> Activity:
The required output is the line that contains "β-Sn3N4 (P63/m), (0001) surface, 8.6 Å film" and every line after it, each written out exactly, up to the end of the entries.

---

{"compound": "EuIrP", "space_group": "No. 198", "method": "r²SCAN", "theoretical density [g/cm3]": 10.20, "cohesive energy (E_coh) [eV per atom]": 5.45, "density of states at the Fermi level [per eV per atom]": 0.80}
Calculations on the reaction [C4H10O3P]* + Ru(PhEt)(Et-chd) → [C4H10O3P]Ru(PhEt)* + Et-chd (Ru(PhEt)(Et-chd) = (1-ethyl-1,4-cyclohexadiene)(ethylbenzene)ruthenium) at a full inhibitor layer of butylphosphonic acid (bound by BuPO3H2 → PC4H10O3* + ½ H2; 5.6 per nm²), less one molecule per cell, on bare TiN(100) slab (supercell area 1.78 nm², p$_{gas}$ = 10 Pa) with transition-state theory on optB88-vdW//r2SCAN+rVV10 (remark: not checked against measurements; from a constrained structure, not a true saddle; with estimated vibrations) yield a log10 of the reactive uptake coefficient at 250 °C of -53.3.

With transition-state theory on optB88-vdW//r2SCAN+rVV10, we obtain for the reaction [C5H7O2]* + Mo(C6H6)2 → [C5H7O2]Mo(C6H6)* + C6H6 at a full inhibitor layer of acetylacetone (enol) (bound by Hacac → C5H7O2* + ½ H2; 2.7 per nm²) on clean tungsten (110) surface (supercell area 1.48 nm², p$_{gas}$ = 10 Pa) (remark: not checked against measurements; a structure isn't fully relaxed; from a constrained structure, not a true saddle; with estimated vibrations) a log10 of the reactive uptake coefficient at 250 °C of -17.3.

Calculations on the reaction [C2H3O2]* + Mo(C6H6)2 → [C2H3O2]Mo(C6H6)* + C6H6 at a full inhibitor layer of acetic acid (bound by AcOH + OH* → C2H3O2* + H2O; 3.4 per nm²) on a-SiO$_{2}$ with a surface OH coverage of 4.1 per nm² (supercell area 1.45 nm², p$_{gas}$ = 10 Pa) with transition-state theory on r2SCAN+rVV10 (remark: not checked against measurements; a structure isn't fully relaxed; from a constrained structure, not a true saddle; one patch of a glass that a learned potential made; the slab has a lower form; with estimated vibrations) yield a log10 of the reactive uptake coefficient at 250 °C of -17.9.

With transition-state theory on rev-vdW-DF2//r2SCAN+rVV10, we obtain for the reaction N-H* + BCl3 → N-BCl2* + HCl on a-Si$_{2}$N$_{2}$O with NH$_{2}$, OH and NH surface densities of 1.7, 3.4 and 3.4 nm⁻² (supercell area 1.18 nm², p$_{gas}$ = 10 Pa) (remark: this method missed its lab check on sticking probabilities; its edge-sharing tetrahedra may be unusually reactive; one patch of a glass that a learned potential made; the slab has a lower form; with estimated vibrations) a log10 of the reactive uptake coefficient at 250 °C of 0.0.

With transition-state theory with Eckart tunneling on ωB97M-V//ωB97X-D3(BJ), we obtain for the gas-phase reaction MoOF4 + C6H5OH → MoO(OC6H5)F3 + HF (second reactant: a molecular model of a phenolic hydroxyl; surface modeled: an oxidised carbon mask, or a resist) (remark: not checked against measurements) a log10(k$_{∞}$/k$_{coll}$) at 100 °C of -8.4, a log10(k$_{∞}$/k$_{coll}$) at 200 °C of -7.9, a log10(k$_{∞}$/k$_{coll}$) at 300 °C of -7.6 and a log10(k$_{∞}$/k$_{coll}$) at 400 °C of -7.3.

With transition-state theory with Eckart tunneling on ωB97M-V//ωB97X-D3(BJ), we obtain for the gas-phase abstraction TiF4 + SiH3 → TiF3 + SiH3F (remark: not checked against measurements) a log10(k$_{∞}$/k$_{coll}$) at 100 °C of -6.9, a log10(k$_{∞}$/k$_{coll}$) at 200 °C of -6.1, a log10(k$_{∞}$/k$_{coll}$) at 300 °C of -5.6 and a log10(k$_{∞}$/k$_{coll}$) at 400 °C of -5.2.

First-principles data

formula  symmetry  functional  cell volume per atom [Å^3/atom]
rhombohedral GaIn$_{4}$MgO$_{8}$  R3m  DFT-r2SCAN  13.0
Simulation summary

titanium dioxide (Pnma, No. 62), (001) face, 4.5 Å film
functional: DFT (PBEsol)
computed band gap: 2.3 eV
experiment: bulk TiO2 (anatase, I41/amd): band gap = 3.2 eV

TlAlPAs (P3m1, No. 156)
functional: PBEsol+D3(BJ)
computed band gap: 0.0 eV

AgCuZn3 (P3m1)
functional: DFT-LDA
computed band gap: 0.0 eV

chalcopyrite copper gallium diselenide, (110) face, 9.9 Å film
functional: DFT (PBEsol)
computed band gap: 1.0 eV
experiment: bulk CuGaSe2 (chalcopyrite, I-42d): band gap = 1.68 eV

gallium arsenide, slab model of the (110) surface, about 8 Å thick, with Sb for the outermost As
functional: HSE06@PBE
computed band gap: 1.1 eV

lead bromide (P6_3mc, No. 186)
functional: r2SCAN+rVV10
computed band gap: 2.9 eV
experiment: PbBr2 (Pnma): optical gap = 3.93 eV (8 K, two-photon excitation spectroscopy)

rhombohedral indium monoselenide
functional: DFT-LDA
remark: doubtful: the gap is so narrow that the bands may be crossed or inverted
computed band gap: 0.1 eV
experiment: band gap = 1.25 eV (γ, single crystal, 298 K, PL peak energy, exfoliated multilayer flake about 20 nm thick, photoluminescence)

rock-salt yttrium nitride (Fm-3m, No. 225), (110) face, 6.9 Å film
functional: HSE06 hybrid DFT
computed band gap: 1.7 eV
experiment: bulk YN (Fm-3m): band gap = 1.5 eV

BaSnS2, (010) film, about 12 Å thick, with Ca for the outermost Ba
functional: HSE06@PBE
computed band gap: 2.4 eV

B2 cesium bromide, (110) face, 9.0 Å film
functional: HSE06@PBE
computed band gap: 5.0 eV
experiment: bulk CsBr (Pm-3m): band gap = 7.3 eV

β-copper(I) chloride, (10-10) face, 9.9 Å film
functional: vdW-DF
computed band gap: 1.4 eV
experiment: bulk CuCl (F-43m): band gap = 3.4 eV (0 K)

β-Sn3N4 (P63/m), (0001) surface, 8.6 Å film
functional: HSE06 hybrid DFT
computed band gap: 1.1 eV
experiment: bulk Sn3N4 (Fd-3m): band gap = 1.6 eV (powder, soft X-ray absorption and emission spectroscopy)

---

> Your solution:
β-Sn3N4 (P63/m), (0001) surface, 8.6 Å film
functional: HSE06 hybrid DFT
computed band gap: 1.1 eV
experiment: bulk Sn3N4 (Fd-3m): band gap = 1.6 eV (powder, soft X-ray absorption and emission spectroscopy)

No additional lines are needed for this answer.